My Record Collection 42

Billy Bragg – erupted on the scene in 1983, much like an over-ripe boil, full of anger and slashing raw guitar chords and brilliant lyrics and an even rawer East London accent.  A hang-over from the punk-era but mixed with left-wing politics and folk songs, Billy was a real breath of fresh air in a smoother than smooth music industry easing itself comfortably into it’s third decade of dross.  I caught up with Billy in 1987 when I bought Back to Basics, a compilation of his first three albums and EPs.  You can feel the transition from just electric guitar strumming to more complex arrangements – but the words are just as hard hitting, whether bewailing the Political situation or his early army training or singing about teenage love affairs in a totally un-romantic way.  The record is naïve and very basic and yet still relevant.  Why is nobody shouting about the obscenity of the Tories today?  He had a very minor hit with ‘A New England’ which was then picked up by Kirsty MaColl who had a top ten hit with it.

But Billy was never about fame and fortune; simply making enough money to survive and get his message home was enough; in a way he was far more genuinely a punk than any of those who had come a decade earlier.  Anyway, these early songs are quite brilliant, if often very short.  Stand-out tracks – ‘Tank Park Salute’, ‘St.
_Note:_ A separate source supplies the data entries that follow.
| 900 | 10¹⁸ | −0.375 | +650 | +647 | +582 | +604 | +543 | 4.05×10¹⁶ |
| 900 | 3×10¹⁸ | −0.289 | +556 | +553 | +488 | +510 | +448 | 1.21×10¹⁷ |
| 900 | 10¹⁹ | −0.195 | +453 | +450 | +384 | +407 | +345 | 4.02×10¹⁷ |
| 900 | 3×10¹⁹ | −0.106 | +361 | +357 | +290 | +314 | +252 | 1.18×10¹⁸ |
| 900 | 10²⁰ | 0.000 | +264 | +260 | +189 | +216 | +154 | 3.72×10¹⁸ |
| 900 | 3×10²⁰ | +0.116 | +179 | +180 | +102 | +134 | +74 | 9.61×10¹⁸ |
| 900 | 10²¹ | +0.291 | +67 | +107 | +15 | +56 | +8 | 2.15×10¹⁹ |

With four different tenths of the k-points left out of the fit, the mean S at 300 K and 10¹⁹ holes per cm³ is +265.6, +264.6, +265.4 and +265.5.

With electrons, BoltzTraP2's sums give the following, with S in μV/K:

| T (K) | Net doping per cm³ | Fermi level into the band (eV) | S xx | S yy | S zz | Mean S | Mean S in the second model | σ/τ (S/(m s)) |
| --- | --- | --- | --- | --- | --- | --- | --- | --- |
| 300 | 10¹⁷ | −0.109 | −584 | −574 | −582 | −574 | −518 | 1.01×10¹⁶ |
| 300 | 3×10¹⁷ | −0.080 | −490 | −479 | −488 | −479 | −424 | 3.03×10¹⁶ |
| 300 | 10¹⁸ | −0.048 | −387 | −377 | −385 | −376 | −321 | 1.01×10¹⁷ |
| 300 | 3×10¹⁸ | −0.017 | −295 | −285 | −293 | −284 | −230 | 3.01×10¹⁷ |
| 300 | 10¹⁹ | +0.023 | −199 | −191 | −198 | −190 | −137 | 9.87×10¹⁷ |
| 300 | 3×10¹⁹ | +0.075 | −128 | −122 | −127 | −120 | −66 | 2.84×10¹⁸ |
| 300 | 10²⁰ | +0.162 | −69 | −75 | −67 | −70 | −23 | 8.47×10¹⁸ |
| 300 | 3×10²⁰ | +0.283 | −26 | −44 | −32 | −38 | −9 | 2.01×10¹⁹ |
| 300 | 10²¹ | +0.445 | −45 | −35 | −66 | −40 | +37 | 4.33×10¹⁹ |
| 600 | 10¹⁷ | −0.277 | −685 | −687 | −686 | −681 | −607 | 8.98×10¹⁵ |
| 600 | 3×10¹⁷ | −0.221 | −591 | −593 | −592 | −587 | −512 | 2.69×10¹⁶ |
| 600 | 10¹⁸ | −0.158 | −487 | −489 | −488 | −484 | −409 | 8.97×10¹⁶ |
| 600 | 3×10¹⁸ | −0.099 | −394 | −396 | −395 | −390 | −315 | 2.68×10¹⁷ |
| 600 | 10¹⁹ | −0.032 | −293 | −297 | −294 | −291 | −215 | 8.82×10¹⁷ |
| 600 | 3×10¹⁹ | +0.038 | −207 | −214 | −209 | −207 | −131 | 2.56×10¹⁸ |
| 600 | 10²⁰ | +0.137 | −124 | −141 | −129 | −131 | −58 | 7.70×10¹⁸ |
| 600 | 3×10²⁰ | +0.261 | −71 | −93 | −91 | −85 | −12 | 1.86×10¹⁹ |
| 600 | 10²¹ | +0.418 | −78 | −65 | −106 | −72 | +41 | 4.09×10¹⁹ |
| 900 | 10¹⁷ | −0.480 | −754 | −766 | −766 | −757 | −667 | 7.50×10¹⁵ |
| 900 | 3×10¹⁷ | −0.395 | −660 | −672 | −673 | −663 | −573 | 2.25×10¹⁶ |
| 900 | 10¹⁸ | −0.301 | −557 | −569 | −569 | −560 | −469 | 7.48×10¹⁶ |
| 900 | 3×10¹⁸ | −0.215 | −462 | −475 | −475 | −466 | −375 | 2.24×10¹⁷ |
| 900 | 10¹⁹ | −0.119 | −361 | −373 | −374 | −365 | −273 | 7.38×10¹⁷ |
| 900 | 3×10¹⁹ | −0.026 | −271 | −285 | −286 | −276 | −184 | 2.15×10¹⁸ |
| 900 | 10²⁰ | +0.090 | −183 | −200 | −202 | −191 | −97 | 6.56×10¹⁸ |
| 900 | 3×10²⁰ | +0.218 | −126 | −139 | −153 | −134 | −33 | 1.62×10¹⁹ |
| 900 | 10²¹ | +0.382 | −106 | −95 | −128 | −100 | +25 | 3.76×10¹⁹ |

With four different tenths of the k-points left out of the fit, the mean S at 300 K and 10¹⁹ electrons per cm³ is −190.2, −190.1, −190.4 and −190.3.

### Ordering F2-5

#### From the bands alone

The Seebeck coefficient S is the mean entropy that a carrier takes with it, over its charge. It depends on how the time between collisions changes with energy, and not on its size, so with few carriers, all of one kind, the bands nearly settle it. Rigid bands are filled to each doping. Two simple models show how much it hangs on the scattering: one time for all carriers, and a rate in proportion to the density of states, as sound waves give. σ/τ is the conductivity for each second of that one time. A mean S is tr(σS)/tr σ, in which each direction counts by its conductivity, so off-diagonal terms can put it outside the three entries shown. The second model's rate can turn the sign of S, which is that model's doing and no prediction. Where heat excites about as many carriers as the doping gives, electrons and holes cancel in S, which then hangs on the gap and on the ratio of their times.

The Seebeck coefficient of ordering F2-5 of CsAlSnAs2 (F2) from its bands alone, for grains side by side. Solid lines give every carrier the same time between collisions, and dotted ones a rate of scattering in proportion to the density of states.

With holes, BoltzTraP2's sums give the following, with S in μV/K:

| T (K) | Net doping per cm³ | Fermi level into the band (eV) | S xx | S yy | S zz | Mean S | Mean S in the second model | σ/τ (S/(m s)) |
| --- | --- | --- | --- | --- | --- | --- | --- | --- |
| 300 | 10¹⁷ | −0.138 | +673 | +659 | +666 | +662 | +615 | 5.42×10¹⁵ |
| 300 | 3×10¹⁷ | −0.110 | +579 | +564 | +571 | +568 | +520 | 1.62×10¹⁶ |
| 300 | 10¹⁸ | −0.078 | +475 | +461 | +468 | +464 | +417 | 5.41×10¹⁶ |
| 300 | 3×10¹⁸ | −0.049 | +381 | +366 | +374 | +370 | +323 | 1.62×10¹⁷ |
| 300 | 10¹⁹ | −0.015 | +280 | +263 | +273 | +269 | +223 | 5.37×10¹⁷ |
| 300 | 3×10¹⁹ | +0.023 | +193 | +173 | +185 | +182 | +136 | 1.58×10¹⁸ |
| 300 | 10²⁰ | +0.082 | +115 | +91 | +103 | +102 | +56 | 4.85×10¹⁸ |
| 300 | 3×10²⁰ | +0.168 | +72 | +93 | +33 | +55 | +15 | 1.19×10¹⁹ |
| 300 | 10²¹ | +0.317 | +47 | +35 | −15 | +16 | −10 | 2.55×10¹⁹ |
| 600 | 10¹⁷ | −0.333 | +780 | +768 | +743 | +753 | +694 | 4.60×10¹⁵ |
| 600 | 3×10¹⁷ | −0.276 | +685 | +673 | +648 | +659 | +600 | 1.38×10¹⁶ |
| 600 | 10¹⁸ | −0.213 | +582 | +569 | +545 | +555 | +496 | 4.60×10¹⁶ |
| 600 | 3×10¹⁸ | −0.156 | +487 | +475 | +450 | +461 | +402 | 1.38×10¹⁷ |
| 600 | 10¹⁹ | −0.092 | +385 | +373 | +347 | +358 | +299 | 4.56×10¹⁷ |
| 600 | 3×10¹⁹ | −0.030 | +294 | +284 | +254 | +267 | +207 | 1.34×10¹⁸ |
| 600 | 10²⁰ | +0.050 | +203 | +200 | +155 | +173 | +114 | 4.19×10¹⁸ |
| 600 | 3×10²⁰ | +0.148 | +136 | +150 | +71 | +102 | +44 | 1.06×10¹⁹ |
| 600 | 10²¹ | +0.306 | +73 | +60 | −12 | +32 | −8 | 2.28×10¹⁹ |
| 900 | 10¹⁷ | −0.554 | +837 | +838 | +781 | +803 | +738 | 3.77×10¹⁵ |
| 900 | 3×10¹⁷ | −0.469 | +748 | +745 | +688 | +710 | +649 | 1.13×10¹⁶ |
| 900 | 10¹⁸ | −0.376 | +645 | +641 | +584 | +607 | +546 | 3.76×10¹⁶ |
| 900 | 3×10¹⁸ | −0.290 | +550 | +547 | +489 | +512 | +451 | 1.13×10¹⁷ |
| 900 | 10¹⁹ | −0.195 | +447 | +444 | +386 | +409 | +348 | 3.73×10¹⁷ |
| 900 | 3×10¹⁹ | −0.107 | +354 | +352 | +292 | +316 | +255 | 1.10×10¹⁸ |
| 900 | 10²⁰ | −0.001 | +256 | +257 | +190 | +217 | +156 | 3.48×10¹⁸ |
| 900 | 3×10²⁰ | +0.114 | +174 | +177 | +100 | +133 | +75 | 9.06×10¹⁸ |
| 900 | 10²¹ | +0.288 | +86 | +77 | +3 | +47 | +1 | 1.99×10¹⁹ |

With four different tenths of the k-points left out of the fit, the mean S at 300 K and 10¹⁹ holes per cm³ is +269.1, +269.2, +269.5 and +269.0.

With electrons, BoltzTraP2's sums give the following, with S in μV/K:

| T (K) | Net doping per cm³ | Fermi level into the band (eV) | S xx | S yy | S zz | Mean S | Mean S in the second model | σ/τ (S/(m s)) |
| --- | --- | --- | --- | --- | --- | --- | --- | --- |
| 300 | 10¹⁷ | −0.108 | −569 | −578 | −572 | −568 | −514 | 1.03×10¹⁶ |
| 300 | 3×10¹⁷ | −0.079 | −475 | −483 | −477 | −474 | −420 | 3.09×10¹⁶ |
| 300 | 10¹⁸ | −0.047 | −372 | −381 | −374 | −371 | −318 | 1.03×10¹⁷ |
| 300 | 3×10¹⁸ | −0.016 | −280 | −288 | −282 | −279 | −227 | 3.06×10¹⁷ |
| 300 | 10¹⁹ | +0.025 | −186 | −193 | −187 | −184 | −134 | 1.00×10¹⁸ |
| 300 | 3×10¹⁹ | +0.078 | −118 | −122 | −117 | −115 | −62 | 2.86×10¹⁸ |
| 300 | 10²⁰ | +0.168 | −75 | −69 | −62 | −68 | −17 | 8.35×10¹⁸ |
| 300 | 3×10²⁰ | +0.286 | −40 | −28 | −18 | −33 | −1 | 1.87×10¹⁹ |
| 300 | 10²¹ | +0.438 | −27 | −55 | −42 | −32 | +57 | 3.12×10¹⁹ |
| 600 | 10¹⁷ | −0.275 | −681 | −682 | −670 | −673 | −601 | 8.97×10¹⁵ |
| 600 | 3×10¹⁷ | −0.218 | −586 | −587 | −576 | −579 | −506 | 2.69×10¹⁶ |
| 600 | 10¹⁸ | −0.155 | −483 | −484 | −472 | −475 | −403 | 8.95×10¹⁶ |
| 600 | 3×10¹⁸ | −0.097 | −390 | −390 | −379 | −382 | −309 | 2.67×10¹⁷ |
| 600 | 10¹⁹ | −0.029 | −291 | −290 | −279 | −282 | −209 | 8.77×10¹⁷ |
| 600 | 3×10¹⁹ | +0.042 | −209 | −205 | −193 | −199 | −124 | 2.52×10¹⁸ |
| 600 | 10²⁰ | +0.141 | −135 | −126 | −112 | −124 | −49 | 7.39×10¹⁸ |
| 600 | 3×10²⁰ | +0.261 | −82 | −79 | −56 | −73 | −1 | 1.66×10¹⁹ |
| 600 | 10²¹ | +0.411 | −56 | −81 | −49 | −56 | +59 | 3.01×10¹⁹ |
| 900 | 10¹⁷ | −0.478 | −758 | −756 | −734 | −746 | −660 | 7.11×10¹⁵ |
| 900 | 3×10¹⁷ | −0.392 | −664 | −663 | −641 | −652 | −566 | 2.13×10¹⁶ |
| 900 | 10¹⁸ | −0.299 | −560 | −559 | −537 | −548 | −462 | 7.09×10¹⁶ |
| 900 | 3×10¹⁸ | −0.213 | −466 | −465 | −443 | −454 | −368 | 2.12×10¹⁷ |
| 900 | 10¹⁹ | −0.116 | −365 | −364 | −341 | −353 | −267 | 6.96×10¹⁷ |
| 900 | 3×10¹⁹ | −0.023 | −277 | −275 | −252 | −265 | −177 | 2.01×10¹⁸ |
| 900 | 10²⁰ | +0.092 | −191 | −189 | −163 | −179 | −89 | 5.96×10¹⁸ |
| 900 | 3×10²⁰ | +0.217 | −129 | −133 | −100 | −119 | −23 | 1.39×10¹⁹ |
| 900 | 10²¹ | +0.375 | −89 | −103 | −64 | −84 | +39 | 2.79×10¹⁹ |

With four different tenths of the k-points left out of the fit, the mean S at 300 K and 10¹⁹ electrons per cm³ is −184.2, −184.2, −184.3 and −184.5.

#### Limits

The error bar on a Seebeck coefficient from the bands alone is its largest change when a tenth of the k-points is left out of the fit. That covers the sampling alone, and not the functional or the model. Along (0.76, 0.00, −0.65) the holes' mass is over 3, so their motion that way would be by hopping, and band transport's values along it aren't to be believed. Spin–orbit coupling is left out of F2-1 and F2-5, though heavy elements make up much of a band edge in the run that relaxed the cell, so that side's mass is uncertain. No power factor of F2-1 is given. It would need the static permittivity and the elastic constants of this cell from DFT. The bands are taken as rigid, and as they are at 0 K. Whether the crystal can be doped so far, or survives these temperatures, isn't decided here.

Swithin’s Day’ and ‘A Lover Sings’ and ‘Between the Wars’. But the album leaves me a bit cold, the struggle against Thatcherism seems s long time ago, and we lost that battle.  In some ways this record seems older than even the Beatles, almost early 20th Century.  Still, a remarkable achievement to even get these songs recorded.   Billy was releasing singles and Eps and short albums during the early eighties – my next record was another collection of these called Reaching to the Converted.  Another great collection of songs; which are now beginning to be filled out with more instruments and subtler melodies – no longer shouting but singing.  The lyrics continue to amaze “How can you lay there and think of England when you don’t even know who is in the team” or “My concrete is more impressionable when it’s wet” He really was a working-class hero and poet.  Best songs ‘Shirley’, ‘Sulk’, the spoken ‘Walk Away Renee’ and ‘Accident Waiting to Happen’.   The Interntionale followed in 1990, an un-apologetically left-wing album, as if we had dared to forget Billy’s credentials.  Again an interesting record, great songs sung with much gusto.   The slim album is filled out with some live tracks and rarities. But at over 60 minutes it gets a bit tiring, not his best album really.  That was the following year’s Don’t Try This At Home, a real triumph. From opener ‘Accident Waiting To Happen’ it just rolls along; a great variety of songs – the sad admission of ‘Moving The Goalposts’, to the brimming joy of ‘Sexuality’ (Just because you’re gay – I won’t turn you away; if you hang around I’m sure we can find some common ground). The mysterious ‘Cindy of a Thousand Lives’ and a great rendition of ‘Dolphins’.  Not a bad song on the record, great production (at last), varied instrumentation and brilliant tunes; Billy had grown up with this record.